The Cato Institute’s Michael F. Cannon supports simply ending the ESI exclusion. One of his key arguments is that the exclusion, in effect, allows employers to make health decisions for workers. “To take advantage of the exclusion,” says Cannon, “a worker must let her employer control a sizable share of her earnings (typically more than twice the amount the exclusion saves her in taxes), enroll in a health plan that is likely not her first choice (or even her second choice), and pay any remaining share of the premium out of pocket.”
However, the Tax Foundation authors caution that “[f]ully eliminating the exclusion for ESI” would “result in a major tax increase on workers.” McBride and Durante offer a more measured approach – limiting the ESI exclusion.
They modeled limiting the exclusion for premiums above the 80th and 90th percentile, with and without indexing the ESI cap to inflation. While all four options would increase tax revenue, limiting the ESI exclusion to the 80th percentile and indexing for inflation could raise nearly $389 billion over 10 years.
Lautz and Patzman also advocate for an ESI cap at the 80th percentile. They contend the current exclusion “encourages higher spending on health insurance than is necessary to achieve good health outcomes.” Limiting the exclusion could “put downward pressure on premium increases,” they explain.
Support for the ESI Exclusion
Ending, or even capping the ESI exclusion is controversial. KFF’s Claxton, Rae, and Winger argue that “providing health insurance through the workplace is efficient, with advantages relating both to risk management and to the costs of administration.”
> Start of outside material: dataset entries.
Cs 5.357 22.113 15.601
N 2.679 37.88 15.645
Sr 5.357 38.52 15.757
N 5.357 8.185 15.878
N 2.679 39.118 15.862
Sr 2.679 8.822 15.99
N 5.357 9.425 16.096
N 5.357 24.99 16.105
Sr 2.679 25.757 16.239
N 5.357 41.018 16.195
N 5.357 26.247 16.325
Sr 2.679 41.508 16.281
N 2.679 11.301 16.425
N 5.357 42.275 16.415
Cs 5.357 1.159 7.184
N 2.679 26.429 8.336
Sr 5.357 27.242 8.457
N 2.679 27.676 8.453
N 5.357 29.604 8.749
Sr 2.679 30.173 8.92
N 5.357 30.836 8.936
Cs 5.357 23.459 9.233
N 2.679 32.663 9.257
Sr 5.357 33.275 9.466
N 2.679 33.89 9.478
N 5.357 2.964 9.581
Sr 2.679 3.712 9.742
N 5.357 4.206 9.765
N 5.357 35.749 9.811
Sr 2.679 36.336 10.004
N 5.357 36.979 10.021
N 2.679 6.093 10.077
Sr 5.357 6.682 10.238
N 2.679 7.325 10.265
N 2.679 38.824 10.349
Sr 5.357 39.426 10.542
N 5.357 9.161 10.586
N 2.679 40.049 10.583
N 5.357 25.948 10.748
Sr 2.679 9.775 10.786
N 5.357 10.391 10.802
N 5.357 41.913 10.947
Cs 5.357 46.155 10.946
Sr 2.679 26.684 11.02
N 2.679 12.255 11.133
N 5.357 27.195 11.067
Sr 2.679 42.41 11.081
N 5.357 43.14 11.198
Sr 5.357 12.84 11.325
N 2.679 13.485 11.34
N 2.679 29.08 11.368
Sr 5.357 29.679 11.504
N 2.679 30.326 11.57
N 5.357 15.323 11.674
Sr 2.679 15.948 11.861
N 5.357 16.552 11.888
N 5.357 32.146 11.909
Sr 2.679 32.788 12.033
Sr 5.357 11.9 16.53
N 2.679 12.544 16.653
N 2.679 28.137 16.675
Sr 5.357 28.743 16.702
N 2.679 29.366 16.889
N 5.357 14.361 16.992
Sr 2.679 15.008 17.059
N 5.357 15.608 17.194
N 5.357 31.206 17.223
Sr 2.679 31.85 17.237
N 2.679 1.517 17.391
N 5.357 32.437 17.43
Sr 5.357 2.27 17.459
N 2.679 17.492 17.496
Sr 5.357 18.003 17.544
N 2.679 2.749 17.622
N 2.679 18.739 17.816
N 2.679 34.297 17.762
Sr 5.357 34.918 17.777
Cs 5.357 45.022 17.801
N 5.357 4.628 17.978
Sr 2.679 5.25 18.014
N 2.679 35.527 17.98
N 5.357 5.853 18.214
N 5.357 37.37 18.303
Sr 2.679 38.012 18.322
N 2.679 7.697 18.541
N 5.357 38.605 18.492
Sr 5.357 8.344 18.555
N 2.679 8.927 18.75
N 2.679 40.486 18.818
Sr 5.357 40.974 18.795
N 2.679 41.736 18.923
N 5.357 10.789 19.085
Sr 2.679 11.405 19.094
N 5.357 12.017 19.304
Cs 2.679 21.228 19.332
N 2.679 13.843 19.626
Sr 5.357 14.508 19.641
N 2.679 15.076 19.812
N 5.357 17.004 20.11
Sr 2.679 17.44 20.105
N 5.357 18.251 20.227

A (114) slab (8 Cs, 96 N and 48 Sr atoms), relaxed in r2SCAN+rVV10 with the first 60 atoms held:
152
Lattice="5.357 0 0 0 47.0756 0 0 0 28.0916" pbc="T T F"
Sr 2.679 19.326 11.9
Sr 0 42.863 11.9
N 0 20.084 12.077
N 2.679 43.622 12.077
N 0 9.006 12.238
N 2.679 32.544 12.238
Sr 2.679 9.635 12.386
Sr 0 33.173 12.386
N 0 10.232 12.525
N 2.679 33.77 12.525
Cs 0 22.928 12.742
Cs 2.679 46.466 12.742
N 2.679 12.087 12.958
N 0 35.624 12.958
Sr 0 12.683 13.098
Sr 2.679 36.221 13.098
N 2.679 13.313 13.245
N 0 36.85 13.245
N 2.679 2.235 13.406
N 0 25.772 13.406
Sr 0 2.993 13.584
Sr 2.679 26.531 13.584
N 2.679 3.477 13.697
N 0 15.13 13.67
N 0 27.014 13.697
N 2.679 38.667 13.67
Sr 2.679 15.762 13.817
Sr 0 39.3 13.817
N 0 16.354 13.956
N 2.679 39.892 13.956
N 0 5.355 14.136
N 2.679 28.893 14.136
Sr 2.679 5.947 14.274
Sr 0 29.485 14.274
N 0 6.579 14.422
N 2.679 18.232 14.395
N 2.679 30.117 14.422
N 0 41.77 14.395
Sr 0 18.716 14.508
Sr 2.679 42.254 14.508
N 2.679 19.474 14.685
N 0 43.012 14.685
N 2.679 8.396 14.847
N 0 31.934 14.847
Sr 0 9.026 14.994
Sr 2.679 32.564 14.994
N 2.679 9.622 15.133
N 0 33.16 15.133
Cs 2.679 22.319 15.35
Cs 0 45.856 15.35
N 0 11.477 15.567
N 2.679 35.015 15.567
Sr 2.679 12.074 15.706
Sr 0 35.611 15.706
N 0 12.703 15.853
N 2.679 36.241 15.853
N 0 1.625 16.015
N 2.679 25.163 16.015
Sr 2.679 2.383 16.192
Sr 0 25.921 16.192
N 2.679 3.502 8.339
N 0 27.04 8.34
Sr 0 4.309 8.508
N 2.679 4.741 8.527
Sr 2.679 27.846 8.508
N 0 28.278 8.527
N 0 6.653 8.935
N 2.679 30.19 8.935
Cs 0 0.491 9.055
Sr 2.679 7.209 9.134
Cs 2.679 24.029 9.055
Sr 0 30.747 9.134
N 0 7.873 9.191
N 2.679 31.41 9.191
N 2.679 9.676 9.612
N 0 33.213 9.612
Sr 0 10.28 9.854
N 2.679 10.89 9.899
Sr 2.679 33.818 9.854
N 0 34.428 9.899
N 0 12.736 10.338
N 2.679 36.274 10.338
Sr 2.679 13.305 10.563
N 0 13.953 10.614
Sr 0 36.842 10.563
N 2.679 37.491 10.614
N 0 2.884 10.72
N 2.679 26.421 10.72
Sr 2.679 3.603 11.033
Sr 0 27.14 11.033
N 0 4.11 11.11
N 2.679 15.765 11.05
N 2.679 27.648 11.11
N 0 39.302 11.05
Sr 0 16.379 11.275
N 2.679 16.98 11.332
Sr 2.679 39.917 11.275
N 0 40.518 11.332
N 2.679 5.974 11.515
N 0 29.511 11.515
Sr 0 6.567 11.687
Sr 2.679 30.104 11.687
N 2.679 7.206 11.787
N 0 18.861 11.797
N 0 30.744 11.788
N 2.679 42.399 11.797
N 0 2.848 16.295
N 2.679 14.503 16.304
N 2.679 26.386 16.295
N 0 38.04 16.304
Sr 0 15.142 16.404
Sr 2.679 38.68 16.404
N 2.679 15.736 16.576
N 0 39.273 16.577
N 2.679 4.729 16.76
Sr 0 5.33 16.817
N 0 28.267 16.76
Sr 2.679 28.867 16.817
N 2.679 5.944 17.041
N 0 17.599 16.982
N 0 29.482 17.041
N 2.679 41.137 16.982
Sr 2.679 18.106 17.058
Sr 0 41.644 17.058
N 0 18.825 17.371
N 2.679 42.363 17.371
N 0 7.756 17.477
Sr 2.679 8.405 17.529
N 2.679 31.293 17.477
Sr 0 31.942 17.529
N 0 8.973 17.754
N 2.679 32.51 17.754
N 2.679 10.819 18.193
Sr 0 11.429 18.237
N 0 34.357 18.193
Sr 2.679 34.966 18.237
N 2.679 12.033 18.48
N 0 35.571 18.48
N 0 13.837 18.9
N 2.679 37.374 18.9
Sr 2.679 14.5 18.957
Cs 0 21.218 19.037
Sr 0 38.038 18.957
Cs 2.679 44.755 19.036
N 0 15.056 19.157
N 2.679 38.594 19.156
N 2.679 16.968 19.564
Sr 0 17.4 19.584
N 0 40.506 19.564
Sr 2.679 40.938 19.583
N 2.679 18.207 19.752
N 0 41.745 19.752

A (111) slab (8 Cs, 96 N and 48 Sr atoms), relaxed in r2SCAN+rVV10 with the first 58 atoms held:
152
Lattice="5.357 0 0 2.6785 45.9184 0 0 0 26.9647" pbc="T T F"
Cs 5.357 45.762 11.477
N 2.679 2.76 11.647
Sr 5.357 3.537 11.693
N 2.679 4.033 11.722
N 5.357 5.959 11.834
Sr 2.679 6.566 11.87
N 5.357 7.214 11.908
N 2.679 9.077 12.016
Sr 5.357 9.722 12.054
N 2.679 10.334 12.09
N 5.357 12.235 12.201
Sr 2.679 12.847 12.237
N 5.357 13.492 12.274
N 2.679 15.355 12.383
Sr 5.357 16.003 12.421
N 2.679 16.61 12.457
N 5.357 18.536 12.569
Sr 2.679 19.031 12.598
N 5.357 19.809 12.643
Cs 5.357 22.725 12.814
N 5.357 25.641 12.984
Sr 2.679 26.418 13.03
N 5.357 26.914 13.059
N 2.679 28.84 13.171
Sr 5.357 29.447 13.207
N 2.679 30.095 13.245
N 5.357 31.958 13.353
Sr 2.679 32.603 13.391
N 5.357 33.215 13.427
N 2.679 35.116 13.538
Sr 5.357 35.728 13.574
N 2.679 36.373 13.611
N 5.357 38.236 13.72
Sr 2.679 38.884 13.758
N 5.357 39.491 13.794
N 2.679 41.417 13.906
Sr 5.357 41.913 13.935
N 2.679 42.69 13.98
Cs 2.679 45.606 14.151
N 5.357 2.603 14.321
Sr 2.679 3.381 14.367
N 5.357 3.877 14.396
N 2.679 5.802 14.508
Sr 5.357 6.409 14.544
N 2.679 7.058 14.581
N 5.357 8.92 14.69
Sr 2.679 9.566 14.728
N 5.357 10.177 14.764
N 2.679 12.079 14.875
Sr 5.357 12.69 14.911
N 2.679 13.336 14.948
N 5.357 15.198 15.057
Sr 2.679 15.847 15.095
N 5.357 16.454 15.13
N 2.679 18.379 15.243
Sr 5.357 18.875 15.272
N 2.679 19.653 15.317
Cs 2.679 22.569 15.488
Cs 5.358 0.137 7.889
N 2.681 35.626 8.161
N 2.68 36.866 8.19
Sr 5.358 36.323 8.271
N 5.358 38.709 8.377
Sr 2.679 39.341 8.492
N 5.357 39.953 8.464
N 2.678 41.886 8.65
Sr 5.357 42.347 8.787
N 2.678 43.134 8.751
N 5.357 2.972 9
Sr 2.679 3.716 9.133
N 5.357 4.224 9.067
N 2.678 6.133 9.156
N 2.678 7.38 9.204
Sr 5.357 6.748 9.269
N 5.357 9.257 9.319
Cs 2.685 22.919 9.288
Sr 2.678 9.884 9.45
N 5.357 10.503 9.392
N 2.678 12.393 9.504
Sr 5.357 13 9.632
N 2.678 13.639 9.573
N 5.356 15.516 9.681
Sr 2.678 16.138 9.816
N 5.356 16.761 9.777
N 2.679 18.672 9.907
Sr 5.357 19.165 10.034
N 2.679 19.923 9.988
N 2.68 25.81 10.323
N 2.68 27.061 10.39
Sr 5.358 26.565 10.472
N 5.358 28.983 10.494
N 5.358 30.231 10.541
Sr 2.679 29.589 10.603
N 2.679 32.088 10.686
N 5.358 35.24 10.737
Sr 5.358 32.726 10.769
N 2.679 33.326 10.788
Sr 2.679 35.867 10.878
N 5.358 36.507 10.866
N 2.679 38.379 11.021
Sr 5.357 39.048 11.105
N 2.679 39.641 11.098
N 5.357 41.559 11.284
Sr 2.679 42.069 11.345
N 5.357 42.846 11.361
N 2.68 25.486 15.605
Sr 5.359 26.262 15.619
N 2.681 26.773 15.681
N 5.359 28.691 15.867
Sr 2.681 29.284 15.859
N 5.359 29.953 15.943
N 2.681 31.825 16.098
Sr 5.36 32.465 16.086
N 2.681 33.092 16.226
N 5.358 35.007 16.176
Sr 2.679 35.606 16.196
N 5.358 36.245 16.279
N 2.679 38.102 16.423
Sr 5.357 38.744 16.362
N 2.679 39.349 16.47
Sr 2.679 41.767 16.493
N 5.357 41.272 16.574
N 5.357 42.524 16.641
Sr 5.357 3.249 16.931
N 2.678 2.491 16.977
N 2.678 3.742 17.058
Sr 2.678 6.275 17.148
N 5.357 5.652 17.187
N 5.357 6.896 17.284
Sr 5.357 9.412 17.333
N 2.678 8.774 17.391
N 2.678 10.021 17.462
Sr 2.678 12.529 17.515
N 5.357 11.91 17.573
N 5.357 13.156 17.647
Sr 5.357 15.665 17.696
Cs 5.356 45.415 17.678
N 2.678 15.033 17.761
N 2.678 16.28 17.809
Sr 2.679 18.697 17.831
N 5.357 18.189 17.898
N 5.358 19.441 17.964
N 5.359 25.199 18.212
Sr 2.681 25.987 18.178
N 5.36 26.448 18.315
N 2.682 28.381 18.501
Sr 5.361 28.993 18.473
N 2.682 29.625 18.588
Sr 2.684 32.011 18.693
N 5.364 31.469 18.772
N 5.367 32.709 18.802
Cs 5.366 22.278 19.075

The KFF authors explain that if health insurance purchasing decisions are made at the individual level, those who are in poorer health will naturally be more inclined to purchase insurance and pay more for it – leading to a risk pool “dominated by a relatively small share of people with the highest needs.” Conversely, “providing coverage through workplaces provides insurers with a fairly normal mix of healthy and less healthy enrollees.”
And there are administrative advantages to ESI as well, say the KFF authors. Employers take the lead in enrolling employees and collecting their share of premiums, they explain, “dramatically reducing the number of transactions and reducing the amount of unpaid premiums.”
Nomi Health CEO Mark Newman also stressed the importance of the ESI market, noting that “if you’re on an individual plan, you do not have an employer or a broker or a consultant or anybody that’s acting as your advocate when something bad happens.”
Transparency and accountability over spending and claims data is key for Newman – and he warns of difficulty in accessing this data for both the individual and small group insurance markets.
Employers have “a better opportunity” to approach “the real cost of health care because they have tools and data to kind of justify their case,” he told Checkpoint. Meanwhile, those on individual plans are just “price takers.”
And Newman’s view is that the vast majority of employers offering benefits advocate for better health insurance options. These employers’ take is, “we want you to do your best work and have your best life while you work here.” And employers don’t want to pass along to employees “the mental load” of trying to figure out their own insurance, Newman added.
Newman takes issue with the argument that the ESI exclusion has led to overly generous insurance, boosting health care demand and driving up prices. He attributes overutilization, instead, largely to high-deductible policies – which he says spur a “manic response” for beneficiaries once a deductible is met. “When you eliminate deductibles or co-pays, or make them minimal, it has a moderating effect on utilization,” he contends.
Newman is also skeptical about whether capping the ESI exclusion will actually be helpful. With a 90th percentile cap, he predicts “the base will just go up, and every plan will become an 89% plan.” He argues, “it’s all fake benchmarking.”
“Until we get to a data-driven, open-accountability market,” said Newman, “we’re not going to address the overall health care costs.”